▶ **TASK DETAILS**: Using the article below on the 6pm plc consolidation programme, explain in one sentence what the company's three-year plan for growth is meant to achieve, and by when.

==== TEXT BLOCK

6pm plc, the Naxxar-based IT solutions company, is to embark on an industry consolidation programme in 2011, newly appointed chief executive officer Ivan Bartolo told The Sunday Times.

The company has already earmarked approximately 10 local firms for the initiative.

The programme falls under a carefully planned strategy to see 6pm diversify and expand its portfolio. It is also part of a wider, ambitious three-year plan for growth so that the company strengthens its offering in the UK, Malta, and two new markets by 2013.

The plans for Malta will be implemented almost immediately.

Over the next 12 months, the company will formally offer the firms – ranging from ICT trainers to web developers – the opportunity to strategically align themselves with 6pm by means of a framework which is currently being developed.

Mr Bartolo explained that the local ICT industry was in the throes of a consolidation period, and the time was ripe for such an initiative.

========
==== SOURCE DATA

are 4 O at 2.75 (×2), 2.99 and 3.06 Å. Those two sites are 2.21 Å apart. Of the host's atoms, these have drawn apart: O–Sn from 2.21 to 2.79 Å and O–Sn from 2.21 to 3.18 Å. The sheet bends by 0.6 Å across the cell."}], "run_times": ["r²SCAN+rVV10 single point in our DFT code (64 atoms): 26 s on 4 vCPUs (AMD EPYC).", "r²SCAN+rVV10 rough relaxations of the search, up to eight in turn, in our DFT code, 14 runs (64 atoms): 109 to 5,930 s each on 4 vCPUs (AMD EPYC, Intel Xeon).", "relaxations with a learned potential, and not DFT (64 atoms): 8 s on one shared H100.", "relaxations with the learned potential PET-MAD, and not DFT (64 atoms): 136 s on 16 vCPUs (AMD EPYC).", "r²SCAN+rVV10 single point in our DFT code, 6 runs (100 atoms): 32 to 165 s each on 16 vCPUs (AMD EPYC, Intel Xeon).", "r²SCAN+rVV10 relaxation in our DFT code, 8 runs (100 atoms): 58 to 404 s each on 16 vCPUs (AMD EPYC, Intel Xeon).", "HSE06 single point in our DFT code (100 atoms): 16 s on one H200.", "HSE06 relaxation in our DFT code, 8 runs (100 atoms): 14 to 32 s each on one H200.", "HSE06 relaxation in our DFT code, 4 runs (100 atoms): 24 to 111 s each on one H100.", "HSE06 search for a lower electronic state in our DFT code, 3 runs (100 atoms): 33 to 44 s each on one H200.", "r²SCAN+rVV10 search for a lower electronic state in our DFT code, 5 runs (100 atoms): 122 to 937 s each on 16 vCPUs (AMD EPYC, Intel Xeon).", "screened hybrid single point in our DFT code (100 atoms): 31 s on one H200.", "screened hybrid single point with a search for a lower electronic state in our DFT code, 3 runs (100 atoms): 38 to 96 s each on one H200.", "rev-vdW-DF2 single point in our DFT code (100 atoms): 28 s on 16 vCPUs (AMD EPYC).", "rev-vdW-DF2 relaxation with a search for a lower electronic state in our DFT code, 4 runs (100 atoms): 93 to 377 s each on 16 vCPUs (AMD EPYC, Intel Xeon).", "r²SCAN+rVV10 spin–orbit single point in our DFT code (100 atoms): 14 s on one H100.", "r²SCAN+rVV10 spin–orbit single point with a search for a lower electronic state in our DFT code, 3 runs (100 atoms): 13 to 23 s each on one H200.", "HSE06 search for a lower electronic state in our DFT code (100 atoms): 1,149 s on 16 vCPUs (AMD EPYC).", "HSE06 search for a lower electronic state in our DFT code (100 atoms): 42 s on one H100.", "screened hybrid single point with a search for a lower electronic state in our DFT code (100 atoms): 112 s on one H100.", "r²SCAN+rVV10 spin–orbit single point with a search for a lower electronic state in our DFT code (100 atoms): 28 s on one H100."]}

["Al", 0.5297, 0.8597, 0.94], ["O", 0.7112, 0.5892, 0.8655], ["O", 0.4882, 0.9811, 0.66], ["O", 0.019, 0.9101, 0.8965], ["O", 0.9905, 0.4998, 0.6611], ["O", 0.2876, 0.0171, 0.8168], ["Al", 0.9965, 0.1501, 0.6865], ["Al", 0.282, 0.5682, 0.8565], ["Al", 0.0158, 0.4256, 0.8782], ["O", 0.1442, 0.9836, 0.764], ["O", 0.9742, 0.2962, 0.7044], ["O", 0.1957, 0.5066, 0.8187], ["O", 0.1582, 0.3062, 0.6609], ["O", 0.3243, 0.8696, 0.9138], ["O", 0.6416, 0.6878, 0.8151], ["Al", 0.5722, 0.6156, 0.8969], ["O", 0.6335, 0.8137, 0.7567], ["O", 0.8839, 0.9735, 0.7945], ["Zr", 0.0964, 0.0322, 0.8111], ["O", 0.6007, 0.526, 0.7597], ["Zr", 0.9324, 0.6938, 0.8675], ["Zr", 0.9952, 0.4848, 0.8048], ["Zr", 0.9417, 0.7998, 0.9381], ["O", 0.6963, 0.0971, 0.7675], ["O", 0.5906, 0.1912, 0.8126], ["O", 0.4928, 0.4933, 0.966], ["O", 0.8184, 0.1426, 0.661]]}, "definitions": "The barrier for holes is the channel's valence edge less the insulator's, and that for electrons is the insulator's conduction edge less the channel's. By our own rule, the glass's valence edge passes over one filled level for every 20 anions, which in oxides usually puts it 0.2 to 0.7 eV under the highest, and with nitrogen can put it further. Its conduction edge passes over up to as many empty levels that are spread over fewer than ten atoms.", "run_times": ["r²SCAN and HSE06 on the channel's crystal (8 atoms): 8 s on 16 vCPUs (Intel Xeon).", "melt, quench and vibrations of the glass with PET-MAD, 6 runs (114 atoms): 2,028 to 2,134 s each on 4 vCPUs (AMD EPYC).", "r²SCAN relaxation of the glass in the DFT code, 6 runs (114 atoms): 77 to 222 s each on 16 vCPUs (AMD EPYC, Intel Xeon).", "levels of the glass in the DFT code, once with HSE06 and twice with dielectric-dependent PBE0, 6 runs (114 atoms): 200 to 488 s each on 16 vCPUs (AMD EPYC, Intel Xeon).", "melt and quench of the insulator on the channel with PET-MAD, 10 runs (286 atoms): 795 to 2,167 s each on 16 vCPUs (AMD EPYC, Intel Xeon).", "r²SCAN relaxation of the stack in the DFT code, 10 runs (382 atoms): 193 to 562 s each on 16 vCPUs (AMD EPYC, Intel Xeon)."]}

========

▶ **RESPONSE BOX**: The three-year plan is meant to strengthen 6pm's offering in the UK, Malta, and two new markets by 2013.